Colorless
August 31st, 2007 — ddelmoliNo, I’m not describing anyone’s personality, least of all my own
I should title this series “An Oracle person’s experiences as a Linux SA”….
From my earlier posting, you all know that I like xterms with dark backgrounds and white foregrounds. I’ve always liked typing that way — probably from my old terminal days. I gave up on trying to make MS Word (You can do white on blue, albeit it’s a very bright blue) do that — and anyway word processing is different than a terminal to me any day.
Of course, Linux likes to colorize directory listings — and I can’t see the dark, dark blue of directory entries against my black background. So, on to figuring out why it’s doing that and to make it stop…
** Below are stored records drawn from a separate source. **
DFT results

Task: estimate the r2SCAN result for ScFeGe (I4/mmm) (no spin).
Answer: cell volume per atom 16.1 Å^3/atom

Task: estimate the PET-OMat-S (machine-learned potential) result for Ni₈Pt₃Fe (P2/m).
Answer: cell volume per atom 12.2 Å^3/atom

DFT results

Formula & Case & Method & Remark & log10 of the Ru(0001)/SiOCH uptake rate ratio at 150 °C & log10 of the Ru(0001)/SiOCH uptake rate ratio at 250 °C & log10 of the Ru(0001)/SiOCH uptake rate ratio at 350 °C \\
\hline
uncovered Ru(0001) compared with a SiOCH surrogate, methylated amorphous SiO2 carrying 2.8 Si-bound CH3 and 1.4 OH per nm² & initial uptake of RuO4 after the inhibitor trimethylamine (100 Pa; a layer with a one-molecule gap in each cell wherever it stays), precursor at 10 Pa & transition-state theory on rev-vdW-DF2//r2SCAN+rVV10 (no better than guessing on published processes) & this method missed its lab check on sticking probabilities; first steps on ideal surfaces, not a film's selectivity; one patch of a glass that a learned potential made; the slab may have a lower form; this approach missed its lab check on selectivity; uptake on Ru(0001) may be too high; uptake on SiOCH may be too low & 13.8 & 11.9 & 10.6 \\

At the PET-OMAD-S (machine-learned potential) level, CrB [Cmcm] (+4.5% shear strain between [001] and [010]) shows a strain energy Es of 10.39 meV per atom and a shearing stress (τ) of 9.048 GPa. At the PET-MAD-S 1.6 (machine-learned potential) level, In₄AlP₄Sb [Imm2] (+3% biaxial strain parallel to (001), zero out-of-plane strain) shows a strain energy Es of 19.29 meV per atom and a half-trace of the in-plane stress tensor (compression negative) of 3.723 GPa. According to PET-OMat-S (machine-learned potential), stannite-type CZGeS (+3% uniaxial deformation along [001]) has a strain energy Es of 3.272 meV per atom and a uniaxial stress (+ tensile, − compressive) of 1.898 GPa. At the MACE-MPA-0 (machine-learned potential) level, CaCoNi₂Ga₄ [R3̄m] (-1.5% (101̄0) biaxial strain) shows a strain energy Es of 2.977 meV per atom and a half-trace of the in-plane stress tensor (compression negative) of -2.011 GPa. According to PET-OMAD-S (machine-learned potential), PbGe₂Si₅ [Pmm2] (+1.2% uniaxial deformation along [001]) has a strain energy Es of 0.692 meV per atom and a uniaxial stress (+ tensile, − compressive) of 0.853 GPa. At the BLYP level, Ti2PtNiSi2 [R3m] (+2.4% uniaxial strain along [11-20], other dimensions held) shows a strain energy Es of 6.433 meV per atom and a uniaxial stress (+ tensile, − compressive) of 5.364 GPa. At the MACE-MPA-0 (machine-learned potential) level, SrNiCuSi [P63mc] (-0.8% uniaxial strain along [11-20]) shows a strain energy Es of 0.559 meV per atom and a uniaxial stress (+ tensile, − compressive) of -1.151 GPa. According to EAM (force field), Fe3Ni2 [P4/mmm] (+1.6% uniaxial strain along [100]) has a strain energy Es of 0.955 meV per atom and a uniaxial stress (+ tensile, − compressive) of 1.745 GPa. According to PET-MAD-S 1.6 (machine-learned potential), Pb₄SnS₃Se₂ [I4/mmm] (uniaxial [110] strain of +2%, laterally clamped) has a strain energy Es of 3.746 meV per atom and a uniaxial stress (+ tensile, − compressive) of 2.128 GPa. At the r2SCAN level, Hg6S4SeTe [P3m1] (-2% uniaxial strain along [11-20]) shows a strain energy Es of 1.244 meV per atom and a uniaxial stress (+ tensile, − compressive) of -0.757 GPa. At the r2SCAN level, titanium orthosilicate [I4₁/a] (+4.5% uniaxial deformation along [110]) shows a strain energy Es of 16.96 meV per atom and a uniaxial stress (+ tensile, − compressive) of 13.49 GPa. At the r2SCAN+D3(BJ) level, Hf4TiS5Se5 [P3m1] (-1% biaxial strain in the (0001) plane) shows a strain energy Es of 2.389 meV per atom and a half-trace of the in-plane stress tensor (compression negative) of -1.672 GPa.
{"formula": "HfZrTi2O8", "sg": "P2", "xc": "GGA-PBEsol", "average volume per atom [Å³/atom]": 12.7}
Calculated properties

| Compound | Functional | Valence offset (film less substrate) [eV] | Conduction offset (film less substrate) [eV] |
|---|---|---|---|
| LaAlO<sub>3</sub>(100) (Pm-3m)/SnO(001) (P4/nmm) interface | r²SCAN+rVV10 with HSE06 band edges | -3.23 | 1.40 |
| ScNiBi(110) (F-43m)/In<sub>4</sub>Te<sub>3</sub>(010) (Pnnm) interface | r²SCAN+rVV10 with HSE06 band edges | 0.19 | -0.08 |
| SrTiO<sub>3</sub>(100) (Pm-3m)/NaN<sub>3</sub>(01-12) (R-3m) interface | r²SCAN+rVV10 with HSE06 band edges | 0.04 | -1.86 |
| InSe(0001) (R3m)/InGaSb<sub>2</sub>(100) (P-4m2) [zincblende (110)] interface | r²SCAN+rVV10 with HSE06 band edges | -1.18 | -0.17 |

First-principles data

Task: estimate the transition-state theory on rev-vdW-DF2//r2SCAN+rVV10 result for the reaction C6H6N* + H2 → aniline + H* at a full inhibitor layer of aniline (bound by aniline → C6H6N* + ½ H2; 5.4 per nm²) on bare Cu(111) surface (surface cell area 1.48 nm², p = 10 Pa) (remark: r2SCAN+rVV10 missed its lab check on layers' densities and losses; a higher saddle may lie on the way).
Answer: log10 of the reverse rate constant in s⁻¹ (250 °C) 4.0 and log10 of the reaction probability per collision (250 °C) -8.8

First-principles data

Q: What does rev-vdW-DF2 give for Hf2VSe4Te2 [C2/m] (at 3 GPa)?
A: The net magnetization is 0.16 μB/atom.

Task: estimate the PBEsol result for AuFe [#166] (spins alternating (0001) planes).
Answer: net magnetization 0.00 μB/atom

Q: What does PBEsol give for FeNiCu2 [I-4m2] (on the lattice of FePtCu2)?
A: The net magnetization is 0.90 μB/atom.

Q: What does r2SCAN give for Co6UGe6 [#191] (+1.6% uniaxial strain along [11-20])?
A: The net magnetization is 0.56 μB/atom.

Task: estimate the vdW-DF2 result for CoPt4CrP [#123].
Answer: net magnetization 0.57 μB/atom

Task: estimate the PBEsol+SOC result for Cu4Ti3 [#139] (+1.2% biaxial strain in the (001) plane).
Answer: net magnetization 0.05 μB/atom

Task: estimate the EV93 result for Co5CuGe3 [#193].
Answer: net magnetization 0.30 μB/atom

Q: What does r2SCAN give for Pt6Eu2Si [#12]?
A: The net magnetization is 1.49 μB/atom.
Computed values

W₃HfCs₂O₁₂(110) surface (space group P4₃32, No. 212); r²SCAN (remark: perhaps lowered by a distortion); surface energy 0.84 J/m2
Tm3AlO6 (space group Cmc21); r²SCAN (remark: 4f moments left out); magnetic moment 0.00 μB/atom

rVV10 run on trigonal TiZrSSe3 in P3m1 finished: bulk modulus = 40 GPa
SevenNet-0+D3(BJ) (machine-learned potential) run on monoclinic magnesium metagermanate in P21/m finished: bulk modulus = 58 GPa [lab value: MgGeO3 (ilmenite, R-3): bulk modulus 195 GPa (powder, isothermal, diamond anvil cell XRD)]
HSE06 run on tetragonal SrMgSb in I4/mmm finished: bulk modulus = 40 GPa
PET-OMat-S (machine-learned potential) run on Mg2Y3Ag in P4/mmm finished: bulk modulus = 46 GPa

Calculated properties

Calculations on Sn2Pb4Se3Te3 (space group Cm) with PBEsol yield a mean distance between the Pb site and its first-shell neighbors of 3.128 Å.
First-principles data

crystal & space group & system & functional & result & measured \\
\hline
scheelite VScO4 & - & +1% biaxial strain in the (110) plane & PET-OMAD-S (machine-learned potential) & volume 10.3 Å³/atom & unstrained VScO4 (I41/amd): volume = 11.79 Å³/atom (296 K, diffraction) \\
Zr2RuRh & Fm-3m & - & LDA & lowest optical phonon at the zone centre (negative if imaginary) 141.1 cm⁻¹ & - \\
Zn2NaCsSb2 & P-3m1 & - & HSE06 & computed band gap 1.25 eV & - \\
WTaSi2C4 & P3m1 & - & rVV10 & density of states within about 0.2 eV of the Fermi level 0.398 states/eV per atom & - \\
InPtRhMn & F-43m & - & HSE06 & lowest optical phonon at the zone centre (negative if imaginary) 133.1 cm⁻¹ & - \\
Pb2SnIr3 & R32 & - & WC & density of states within about 0.4 eV of the Fermi level 0.527 states/eV per atom & - \\
AlCd2NaS4 & I-42m & - & r²SCAN & density 3.485 g/cm³; mean distance to the nearest neighbour 2.387 Å; lattice constant a 6.075 Å; lattice constant c 10.41 Å; mean distance from the Na site to its 4 nearest neighbours 2.720 Å & - \\
PtAgMo & I4mm & on the lattice of MoRhPt & r²SCAN & resistivity times mean free path, ρλ (along c) 14.47 10⁻¹⁶ Ω m² & - \\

Computed values

Compound, Space group, Case, Functional, Remark, Result
TaSi2, P6222, "Se on Si's site at the stacking fault on (0001), with a shift of 1/6[2-1-10]", DFT-r2SCAN, not checked against measurements, "ΔE_seg (site adjacent to the fault plane, nearest position, negative = segregation favored) -0.291 eV; minimum segregation energy among sites near the fault, negative if attractive -0.589 eV; Δγ per 1% of sites (dilute random solution estimate) -13.2 mJ/m²"
4H-silicon carbide, #186, "pair made of interstitial N and interstitial H, spin magnetic moments of 1 and 0 μB in charge states +1 and 0, respectively", DD-r²SCAN, -, generalised configuration coordinate offset ΔQ between the +1 and 0 charge states 0.70 amu^½ Å; peak atomic displacement for the +1/0 charge-state pair 0.06 Å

First-principles data

Q: What does revPBE give for ZrPtSi$_2$ (#51) (remark: doubtful: it includes the strain energy of another functional's geometry)?
A: The E$_{form}$ is -0.64 eV per atom.

Q: What does DFT (r2SCAN) give for Zr3CN (R-3)?
A: The E$_{form}$ is -1.17 eV per atom.

Q: What does LAK give for ZrN (#194) (initially P$\bar{3}$m1)?
A: The E$_{form}$ is -1.79 eV per atom.
Experiment gives ZrN (Fm-3m) a formation enthalpy of -365.5 kJ/mol, or -1.894 eV/atom (298 K).

Q: What does DFT-PBE give for AgNiPCl (R3m) (remark: doubtful: it includes the strain energy of another functional's geometry)?
A: The E$_{form}$ is -0.16 eV per atom.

BiSb3S2Te4 (Cm, #8), uniaxial strain ∥ [100]: +0.8%
functional: revPBE+D3(BJ)
computed lowest direct bandgap: 0.186 eV

MnCdC2O6 (R-3, #148), at the lattice parameters of MnFeC2O6
functional: PET-OMat-S (machine-learned potential)
bulk modulus B_0: 139 GPa

RbC8 (Fddd, #70), under 16 GPa pressure
functional: LAK
remark: doubtful
DOS within ~0.4 eV of E_F: 0.151 states/eV per atom

TiSi3O8 (R3m), -4.5% uniaxial strain along [1-100]
functional: PET-OMat-S (machine-learned potential)
strain-induced change in total energy: -7.668 meV atom⁻¹
uniaxial stress (+ tensile, − compressive): -1.275 GPa

ordered W0.5Mo0.5O3 (P2_1/m, #11)
functional: DFT (PBE)
computed lowest direct bandgap: 1.945 eV

PbZnTe2 (P63mc)
functional: rVV10
E_form: -0.31 eV atom⁻¹

NiS (Fm-3m, #225), uniaxial strain ∥ [111]: +4.5%
functional: DFT (PBE)
remark: doubtful
DOS within ~0.4 eV of E_F: 0.678 states/eV per atom

TaVS5 (Pm, #6)
functional: RPBE
DOS within ~0.2 eV of E_F: 0.454 states/eV per atom

TaN (P6_3/mmc, #194)
functional: DFT (PBE)
density: 15.08 g/cm3
⟨d_NN⟩: 2.217 Å
lattice constant a: 2.968 Å
c lattice constant: 5.631 Å
mean Ta-site bond distance (CN = 6): 2.217 Å
experimental value: a = 3.048, c = 4.918 Å (diffraction); TaN (ε, hexagonal, P-62m): density 14.3 g/cm³

ordered In0.5Ga0.5S0.5Se0.5, freestanding sheet
functional: PBEsol+D3(BJ)
remark: doubtful
VBM depth below vacuum: 5.71 eV

Sr6SnPbO2 (Fm-3m, #225)
functional: DFT (PBE)
bulk modulus B_0: 43 GPa

ScGa2BN4 (P3m1), on the lattice of ScAl2BN4
functional: hybrid DFT (HSE06)
computed lowest direct bandgap: 3.821 eV

AlTaO4 (I4_1md, #109)
functional: DFT (PBEsol)
remark: without LO-TO splitting
top zone-centre optical mode: 874 cm^-1

GeCSi2O8 (C2, #5)
functional: PW91
orientationally averaged effective hole mass (harmonic average): 2.422 m₀

Bi5Sb3 (R3m, #160), under 4.5 GPa pressure
functional: r2SCAN+rVV10
volume per atom: 30.9 Å3/atom

ordered SnS0.5Se1.5 (C2, #5)
functional: DFT (PBEsol)
computed band gap: 1.15 eV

Simulation summary

r²SCAN predicts that a Ta3Nb4(110) slab (space group I4/mmm, No. 139) (9.3 Å film) has a mean nearest-neighbour distance of 2.760 Å, a film thickness measured between the outermost atomic centers of 6.873 Å and a shortest interatomic contact of 2.728 Å.
GGA-PBEsol predicts that a (010)-oriented film of Sc6Zn5Sn (about 7 Å thick ({110} on the underlying cubic axes)) has a WF of 3.88 eV.
HSE12s predicts that SiSbTe3 (space group R-3) has an electron effective mass of 0.14 m0.
GGA-PBEsol predicts that Au3In2Bi2 (space group C2/m, No. 12) has an average volume per atom of 24.3 Å^3/atom.
PET-MAD-S 1.6 (machine-learned potential) predicts that PdCu5Zn6 (space group Cmmm, No. 65) has an average volume per atom of 12.8 Å^3/atom.
vdW-DF-cx gives cadmium replacing indium in ordered In0.5Ga0.5Sb (space group C222, No. 21) (1 in 8) a density of states N(E) averaged over approximately E_F ± 0.4 eV of 0.385 states/eV per atom.
GGA-PBEsol predicts that gold replacing platinum (site 3 of 5) in Pt7Cu5 (space group C2, No. 5) (1 in 21) has a density of states N(E) averaged over approximately E_F ± 0.4 eV of 0.877 states/eV per atom.
r2SCAN+rVV10 predicts that nitrogen replacing oxygen (site 3 of 3) in Sn5O6 (space group P21/c, No. 14) (4.17% N) (remark: doubtful: the moment doesn't fit the electron count, so bands are partly filled on this k-mesh) has a theoretical widest band gap in the vicinity of the Fermi level of 1.266 eV and a theoretical E_LUMO − E_HOMO of 0.000 eV.
HSE12 predicts that tellurium replacing selenium (site 2 of 2) in InGa5Se2S4 (space group Cm, No. 8) (1 in 6) has a theoretical widest band gap in the vicinity of the Fermi level of 2.281 eV and a theoretical E_LUMO − E_HOMO of 2.281 eV.
LDA (VWN) gives beta-Cr2N (space group P-31m, No. 162) a density of states N(E) averaged over approximately E_F ± 0.4 eV of 1.048 states/eV per atom.
r²SCAN predicts that Ga substituting for Ge in CaYAuGe (space group F-43m) (1 in 8) has a density of states N(E) averaged over approximately E_F ± 0.4 eV of 0.285 states/eV per atom.
PBEsol+DMFT gives neutral interstitial hydrogen in Co7P4 (space group P-6m2, No. 187) (33-atom cell) a maximum dynamically screened moment of a d shell in the paramagnetic state of 0.581 μ_B and a largest equal-time local magnetic moment of any d shell of 1.470 μ_B.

Calculated properties

According to DFT-LDA, ordered In<sub>0.25</sub>Al<sub>0.75</sub>As<sub>0.75</sub>Sb<sub>0.25</sub> [P3m1] has a V/N of 25.4 Å^3/atom.
According to DFT (r2SCAN), Ba$_3$HfSnPbO$_9$ [P3m1, trigonal] has a formation energy from the elements of -2.68 eV atom⁻¹.
At the hybrid DFT (HSE06) level, Mg5ZnO6 [Amm2] shows a computed smallest valence-to-conduction band gap at the same k-point of 4.693 eV.
At the DFT (PBEsol) level, LaZrNi2Ge2 [P-3m1] shows a density of electronic states g(E) within roughly 0.2 eV on either side of the Fermi level of 0.593 states/eV per atom, a Voigt–Reuss–Hill shear modulus of 61.55 GPa, a VRH Young's modulus of 157.5 GPa, an elastic constant C<sub>11</sub> of 227.9 GPa, an elastic constant C<sub>12</sub> of 81.11 GPa and an elastic constant C<sub>13</sub> of 77.21 GPa.
At the PET-OMat-S (machine-learned potential) level, Hg<sub>3</sub>BeS<sub>4</sub> [P-43m] shows a Voigt–Reuss–Hill shear modulus of 23.10 GPa, a VRH Young's modulus of 61.08 GPa, an elastic constant C<sub>11</sub> of 76.49 GPa, an elastic constant C<sub>12</sub> of 47.75 GPa, an elastic constant C<sub>44</sub> of 31.75 GPa and a VRH Poisson's ratio of 0.322.
At the hybrid DFT (HSE06) level, CuAg [Pm-3m] shows a density of electronic states g(E) within roughly 0.2 eV on either side of the Fermi level of 0.256 states/eV per atom and an avg. Fermi velocity v<sub>F</sub> of 12.10 10⁵ m/s.
At the DFT (PBEsol) level, SnCdK<sub>2</sub>S<sub>4</sub> [C2] (remark: without LO-TO splitting) shows a highest optical phonon frequency at Γ of 345 cm⁻¹.
According to GAM, Y<sub>4</sub>Sr<sub>2</sub>BaO<sub>9</sub> [R3] (remark: doubtful) has a reciprocal of the direction-averaged inverse hole effective mass of 1.699 mₑ.
According to DFT (r2SCAN), Ba2ZrSnO6 [Fm-3m] has a VRH Poisson's ratio of 0.245, a longitudinal sound speed in the polycrystalline material of 6.663 km s⁻¹, a v<sub>t</sub> (polycrystal) of 3.870 km s⁻¹ and an elastic Debye temperature θ<sub>D</sub> of 524.4 K.
According to HISS, ordered Ga<sub>0.4</sub>Al<sub>0.6</sub>P<sub>0.8</sub>As<sub>0.2</sub> [Imm2] (biaxially strained by -1.2% in the (010) plane) has a computed smallest valence-to-conduction band gap at the same k-point of 2.448 eV.
Experimentally, CaO (Fm-3m) has a bulk modulus of 112 GPa (300 K, adiabatic). At the AFQMC level, CaO (burnt lime) shows a bulk modulus B of 115 GPa.
At the r2SCAN+rVV10 level, ordered InTe<sub>0.5</sub>Se<sub>0.5</sub> [R3m] shows a reciprocal of the direction-averaged inverse hole effective mass of 0.152 mₑ.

| compound | space group | system | method | remark | result |
|---|---|---|---|---|---|
| F4MgZn | No. 65 | neutral missing magnesium atom (v_{Mg}), biaxial ε∥ = -2% on (001) ≡ {001}_tet, 24 atoms/cell | PBE | - | computed ε(lowest unoccupied) − ε(highest occupied) 0.000 eV |
| carborundum (SiC) | No. 156 | boron on the carbon site (B_{C}) (site 3 of 5), 20% B substitution | TPSS | - | computed ε(lowest unoccupied) − ε(highest occupied) 0.000 eV |
| Ga3AlS6 | R3 | Pb substituting for Ga (site 2 of 3), 1 in 9 | HSE06+D3(BJ) | - | computed ε(lowest unoccupied) − ε(highest occupied) 0.100 eV; largest single-site spin moment (m_max) 0.169 μ_B |
| Sn2SSe | R-3m | - | PBE | doubtful: the k-points may have missed a band edge, or a crossing of bands | computed ε(lowest unoccupied) − ε(highest occupied) 0.018 eV |
| As5Ga6P | No. 156 | beryllium on the gallium site (Be_{Ga}) (site 4 of 6), 1-in-18 replacement | PBEsol | - | computed ε(lowest unoccupied) − ε(highest occupied) 0.000 eV |
| Al2GaInN4 | No. 8 | neutral missing gallium atom (v_{Ga}) (site 2 of 2), supercell of 32 atoms | PBE0 | - | computed ε(lowest unoccupied) − ε(highest occupied) 1.057 eV; net spin magnetic moment per cell 3 μ_B; largest single-site spin moment (m_max) 0.567 μ_B |
| GaAlNP | P3m1 | Sn substituting for Ga, 1 in 9 | PBE | - | computed ε(lowest unoccupied) − ε(highest occupied) 0.000 eV |
| Al2Ga3InSb6 | No. 8 | - | PBEsol+D3 | - | computed ε(lowest unoccupied) − ε(highest occupied) 0.068 eV |
| niobium monophosphide (NbP) | No. 109 | - | LDA | - | computed ε(lowest unoccupied) − ε(highest occupied) 0.085 eV |
| CdO8W2Zn | No. 3 | nitrogen on the oxygen site (N_{O}) (site 2 of 4), 12.5% N substitution | HSE06@PBE | - | computed ε(lowest unoccupied) − ε(highest occupied) 2.226 eV; net spin magnetic moment per cell 1 μ_B; largest single-site spin moment (m_max) 0.270 μ_B |
| N8Si3Zr3 | No. 146 | neutral missing nitrogen atom (v_{N}) (next to 2 Si), supercell of 28 atoms | HSE06@PBE | - | computed ε(lowest unoccupied) − ε(highest occupied) 0.870 eV; net spin magnetic moment per cell 1 μ_B; largest single-site spin moment (m_max) 0.101 μ_B |
| BiIn2SbTe6 | - | two-dimensional (2D) nanosheet | revTPSS | - | computed ε(lowest unoccupied) − ε(highest occupied) 0.136 eV |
Calculated properties

## monoclinic ZrLi2O3, neutral O vacancy
r2SCAN meta-GGA results
change of the net moment by a vacancy: 0.00 μB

1. scheelite-type yttrium vanadate [I4_1/a], Fe_V defect, 1 in 4: AK13 total magnetic moment per cell 3 Bohr magnetons, maximum spin magnetic moment on a single atom 2.283 Bohr magnetons
2. SrThBr6, S_Br defect (next to 2 Th) in a sheet, 1 in 24: PBEsol total magnetic moment per cell 1 Bohr magnetons, maximum spin magnetic moment on a single atom 0.575 Bohr magnetons
3. NaAgCl6 [P-1], neutral Li interstitial, 32-atom cell: rVV10 total magnetic moment per cell 1 Bohr magnetons, maximum spin magnetic moment on a single atom 0.221 Bohr magnetons
4. HfGeO4 (hafnium germanate) [C2/c], Ta_Hf defect, 1 in 4: PBEsol+SOC total magnetic moment per cell 0.989 Bohr magnetons, maximum spin magnetic moment on a single atom 0.674 Bohr magnetons, largest magnitude of the atomic orbital moment μL 0.194 Bohr magnetons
Simulation summary

Calculations on Hf2N2Se (P63/mmc) with HISS yield a calculated Eg^dir of 3.293 eV.
With HSE06 hybrid DFT, we obtain for Al₂Ga₃P₃As₂ (Imm2) a calculated Eg^dir of 2.021 eV and a harmonic mean of the directional hole effective masses of 0.260 m_e.
With DFT (PBEsol), we obtain for GeSe₂ (C222₁) (constrained to the SiSe₂ lattice) a calculated Eg^dir of 1.137 eV. Experimentally, unstrained GeSe2 (P21/c) has a band gap of 2.5 eV (crystalline).
With r2SCAN meta-GGA, we obtain for MgCd3Zn2O6 (P3m1) a calculated Eg^dir of 0.455 eV.
With HSE06 hybrid DFT, we obtain for MoInO₄F (C2/m) (-1.5% uniaxial deformation along [001]) a calculated Eg^dir of 5.590 eV.
Calculations on RaP₂O₆ (P3̄1m) (constrained to the RaAs₂O₆ lattice) with revPBE0 yield a calculated Eg^dir of 6.257 eV.
Calculations on ZnSe (R3m) with r2SCAN meta-GGA yield a calculated Eg^dir of 1.901 eV. In experiments on ZnSe (F-43m), the band gap is 2.6 eV (0 K).
Calculations on N (C2/c) (+1% uniaxial deformation along [001]) with revPBE0 yield a calculated Eg^dir of 10.54 eV. Experiment gives N2 (Pa-3) an optical gap of 8.5 eV (film, 6 K, VUV absorption).
Calculations on AlGa₂In₃P₆ (C222) (constrained to the In₃Ga₂AlAs₆ lattice) with GW (G₀W₀@r2SCAN) yield a calculated Eg^dir of 1.287 eV.
With M08-HX, we obtain for Cd₃BeS₄ (P4̄3m) a calculated Eg^dir of 4.864 eV.
With HSE06 hybrid DFT, we obtain for CaGa2O4 (Fd-3m) a calculated Eg^dir of 4.588 eV.
Calculations on GeHgSe₂ (R3m) (constrained to the SnHgSe₂ lattice) with rVV10 yield a calculated Eg^dir of 0.568 eV.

orthorhombic AlGaN₂(110) [wurtzite (10-10)] on rhombohedral RbNdO₂(0001) was studied in r²SCAN+rVV10, where its work of separation equals 0.261 J m-2, its shortest nearest-neighbour distance across the interface equals 3.23 Å and its interface dipole equals 1.36 eV. rock-salt NbN(100) on tetragonal CuAl₂(101) was studied in r²SCAN+rVV10, where its work of separation equals 1.70 J m-2, its shortest nearest-neighbour distance across the interface equals 1.92 Å and its contact potential difference Φ(film) − Φ(substrate) equals -1.46 eV. Within r²SCAN+rVV10, cubic RbF(100) on tetragonal Cu₂CdGeSe₄(001) is found to have a work of separation of 0.369 J m-2, a shortest nearest-neighbour distance across the interface of 2.11 Å and an interface dipole of -1.89 eV. cubic KCl(100) on stannite-type Cu₂CdSnTe₄(001) was studied in r²SCAN+rVV10, where its work of separation equals 0.268 J m-2, its shortest nearest-neighbour distance across the interface equals 2.41 Å and its interface dipole equals -1.01 eV. Within r²SCAN+rVV10, orthorhombic CuSe₂(101) on cubic NaCl(100) (remark: this method failed a lab check: work of separation) is found to have a work of separation of 0.220 J m-2. Within r²SCAN+rVV10, body-centered cubic W(110) on delafossite PtCoO₂(01-12) is found to have a work of separation of 3.94 J m-2, a shortest nearest-neighbour distance across the interface of 2.00 Å and a contact potential difference Φ(film) − Φ(substrate) of 0.0345 eV. Within r²SCAN+rVV10, cubic LaAlO₃(110) on monoclinic BiO₂(100) is found to have a work of separation of 0.765 J m-2, a shortest nearest-neighbour distance across the interface of 2.33 Å and an interface dipole of 1.54 eV. Within r²SCAN+rVV10, cubic ZnSe(110) on tetragonal ZnF₂(110), coincidence cell 2 is found to have a work of separation of 0.329 J m-2, a shortest nearest-neighbour distance across the interface of 2.10 Å and an interface dipole of -0.471 eV. tetragonal GeO₂(110) on monoclinic Ga₄GeO₈(001) was studied in r²SCAN+rVV10, where its work of separation equals 2.38 J m-2, its shortest nearest-neighbour distance across the interface equals 1.88 Å and its interface dipole equals 0.496 eV. the interface between Pt(111) and CaWO₄(001) (scheelite type) was studied in r²SCAN+rVV10 (remark: this method failed a lab check: a work of adhesion's change between two substrates), where its work of separation equals 0.640 J m-2, its adhesion work (no more than twice the surface energy of the metal) equals 0.635 J m-2 and its equilibrium wetting angle θ_eq equals 134 deg. Within r²SCAN+rVV10, Im-3m Mo(110) on Fm-3m CaO(100), fit 2 (remark: this method failed a lab check: work of separation) is found to have a work of separation of 1.02 J m-2. B1 KF(100) on cubic BaSnO₃(100) was studied in r²SCAN+rVV10, where its work of separation equals 0.828 J m-2, its shortest nearest-neighbour distance across the interface equals 2.12 Å and its interface dipole equals -2.70 eV.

LS_OPTIONS looks like it will do the trick, so I set it to –color=none and export it into my environment. No luck. Maybe it needs to be set in my login shell, and since it’s my machine and I think everyone should turn it off, I edit /etc/profile and set it there. Logout / login — still no luck.
Maybe ls is aliased? Yep — I run “alias ls” and I see that it is. Since I don’t have an alias file I wonder where global aliases are set. Maybe /etc/alias or /etc/aliases? No, no such file exists.
Go back and look at /etc/profile — at the end of the file it goes to /etc/profile.d and runs every .sh file in that directory — odd. One of those is colorls.sh which of course sets a whole bunch of aliases for ls. So I rename colorls.sh to colorls.sh.org, re-login and poof! No more colors.
I don’t like aliasing commands — leads to confusion. About the only commands I alias are cd and vi (points to vim nowadays….).
Edit: I’ve since learned that LS_OPTIONS doesn’t do anything anyway — ls doesn’t look at it. It’s only used when aliasing ls… (rolls eyes).